I’ve been an atheist for close to a decade now, and one thing I enjoy is not agonizing over decisions. Oh, certainly, big decisions can still be agonizing! But I don’t have to worry, on top of everything else, about whether I’m doing God’s will—about where God wants me to live or what job God wants me to take. Instead, I know that my decisions will effect me and my life; that I can’t go back and change a decision once I’ve made it; and that if I don’t like where things are headed in the future, I can make different decisions in the future, or go in a different direction.

As I came to adulthood, I decided that the idea that every person has one single soulmate that they have to find was bull. I decided that every person has any number of people they could marry and be happy with. You just have to find one of those people—not the one. That didn’t mean I would necessarily succeed, but it did take a lot of pressure off the decisions I had to make.
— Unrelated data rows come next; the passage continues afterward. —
HSE gives the CsV3O12Se2 (10-10) surface (space group P63) (outermost layer O, subsurface a half-occupied layer of O, a half-occupied layer of O and CsVSe, from the bulk band edges) an electron affinity (EA) of 4.7 eV.

HSE predicts that the (110) surface of Ga8SbAs7 (space group F-43m) (ending in Ga4As4 over Ga4SbAs3, from the bulk band edges) has an electron affinity (EA) of 4.2 eV.

HSE predicts that the Sn3Ba2O8 (110) surface (space group C2/m) (outermost layer O, subsurface O and Ba, from the bulk band edges) has an electron affinity (EA) of 2.3 eV.

r²SCAN+U predicts that the HfCrCa2O6 (10-1) surface (space group P21/c) (outermost layer O, subsurface O and O, from the bulk band edges) has an electron affinity (EA) of 4.8 eV.

HSE gives the SnY2Se4 (100) surface (space group C2/m) (outermost layer a half-occupied layer of Sn, subsurface Se, from the bulk band edges) an electron affinity (EA) of 3.5 eV.

HSE gives the (110) surface of kusachiite (CuBi2O4) (outermost layer a half-occupied layer of Bi, subsurface 2 O, from the bulk band edges) an electron affinity (EA) of 1.7 eV.

HSE predicts that the (010) surface of La6CrGe2S14 (space group P1) (ending in S over S and La, from the bulk band edges) has an electron affinity (EA) of 3.5 eV.

r²SCAN gives the gamma-Mg2SiO4 (111) surface (outermost layer a half-occupied layer of Mg, subsurface 4 O, from the bulk band edges) an electron affinity (EA) of -1.4 eV.

r²SCAN+rVV10 gives the DySBr (001) surface (space group Pmmn) (outermost layer Br, subsurface Dy, from the bulk band edges) (remark: 4f levels left out) an electron affinity (EA) of 4.0 eV.

HSE gives the (110) surface of Sr2HfGeO6 (space group P4/mmm) (ending in half a plane of O over Sr2HfGeO2, from the bulk band edges) an electron affinity (EA) of 3.4 eV.

r²SCAN predicts that the Ba5B4O10F2 (001) surface (space group C2/c) (outermost layer 2 O, subsurface B and O, from the bulk band edges) has an electron affinity (EA) of 0.4 eV.

HSE gives the beta-SnCsI3 (110) surface (outermost layer a half-occupied layer of Sn2I2, subsurface I, from the bulk band edges) an electron affinity (EA) of 3.8 eV.

r²SCAN predicts that the Y3PrS6 (30-1) surface (space group P21/m) (outermost layer S, subsurface 2 S, from the bulk band edges) (remark: 4f levels left out) has an electron affinity (EA) of 5.0 eV.

r²SCAN gives the ZnSO4 (100) surface (space group Pnma) (outermost layer O, subsurface S and 3 O, from the bulk band edges) an electron affinity (EA) of 5.1 eV.

r²SCAN gives the Al2BaO4 (101) surface (space group P212121) (outermost layer Ba4O4, subsurface O, from the bulk band edges) an electron affinity (EA) of 0.4 eV.

HSE gives the spinel Sc2ZnSe4 (111) surface (outermost layer a half-occupied layer of Sc, subsurface Zn, from the bulk band edges) an electron affinity (EA) of 3.9 eV.

HSE predicts that the ordered Sr0.25Ca0.75Te (221) surface (space group Cmmm) (outermost layer SrCaTe2, subsurface Ca2Te2, from the bulk band edges) has an electron affinity (EA) of 2.5 eV.

r²SCAN+rVV10 gives the C10H12Br10S8 (001) surface (space group P-1) (outermost layer H, subsurface H and C, from the bulk band edges) an electron affinity (EA) of 3.8 eV.

r²SCAN gives the WIn6O12 (0001) surface (space group R-3) (outermost layer 3 O, subsurface 3 O and 3 In, from the bulk band edges) an electron affinity (EA) of 4.6 eV.

HSE predicts that the tetragonal CdCu2GeSe4 (001) surface (outermost layer a half-occupied layer of Cu, subsurface 2 Se, from the bulk band edges) has an electron affinity (EA) of 4.4 eV.

HSE gives the GaCo4CuS8 (110) surface (space group F-43m) (outermost layer CuCo2GaS4, subsurface 2 S, from the bulk band edges) an electron affinity (EA) of 4.2 eV.

r²SCAN predicts that the PdFeTeO6 (110) surface (space group P42nm) (outermost layer a half-occupied layer of O, subsurface 3 O, from the bulk band edges) has an electron affinity (EA) of 7.0 eV.

HSE gives the AlCd2AgTe4 (001) surface (space group I-42m) (outermost layer a half-occupied layer of Cd, subsurface 2 Te, from the bulk band edges) an electron affinity (EA) of 3.7 eV.

r²SCAN gives the AlNa3P2 (110) surface (space group Ibam) (outermost layer a half-occupied layer of Na, subsurface Na, from the bulk band edges) an electron affinity (EA) of 0.6 eV.

r²SCAN+rVV10 gives the (100) surface of Ba2ZnS3 (space group Pnma) (ending in Ba over S and S, from the bulk band edges) an electron affinity (EA) of 1.7 eV.

r²SCAN predicts that the (11-20) surface of PKU-5 (Al4B6O15) (ending in O over Al, from the bulk band edges) has an electron affinity (EA) of 1.6 eV.

r²SCAN+U+rVV10 predicts that the Cr2XeF10 (001) surface (space group P-1) (outermost layer F, subsurface CrF, F, F, Xe and F, from the bulk band edges) has an electron affinity (EA) of 7.3 eV.

r²SCAN predicts that the (100) surface of Y2HfO5 (space group Cmcm) (ending in Y2HfO5 over Y2HfO5, from the bulk band edges) has an electron affinity (EA) of 0.9 eV.

HSE predicts that the Ir2Ba5O10 (110) surface (space group C2221) (outermost layer a half-occupied layer of Ba4O2, subsurface O, from the bulk band edges) has an electron affinity (EA) of 2.3 eV.

r²SCAN predicts that the ordered Mg0.25Zn0.75O (100) surface (space group Pmn21) (outermost layer Zn2O2, subsurface MgZnO2, from the bulk band edges) has an electron affinity (EA) of 4.6 eV.

HSE gives the CoAgF5 (110) surface (space group C2/c) (outermost layer a half-occupied layer of F, subsurface F and F, from the bulk band edges) an electron affinity (EA) of 7.9 eV.

HSE gives the GaSr3N3 (10-10) surface (space group P63/m) (outermost layer Sr, subsurface N and Sr, from the bulk band edges) an electron affinity (EA) of 2.0 eV.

Worrying about which job God wants you to take, or where God wants you to live, is stressful. Perhaps it comes from the idea that God has a single plan for you. In that sense maybe it’s even more like soulmates than I realized. If God’s plan is for you to go into ministry, if you choose wrong and become an accountant instead, you’ll be stepping outside of his will. Or vice versa.

As an evangelical Christian, I was told that “God has a plan for your life.” That sort of rhetoric may contribute to the level of stress many evangelical Christians feel about big life decisions—and their attempts to “lay down a fleece” before making these decisions. If God already has your life laid out for you, and that your challenge is to find that one single path—like finding your soulmate among billions of people—it’s no wonder many evangelical Christians find big life decisions stressful.

If someone had told me, back when I was still an evangelical Christian, that God trusted me to make my own decisions—informed by the values he called me to embrace—that would have taken some of the pressure off of the life decisions I had to make. It might even have felt empowering.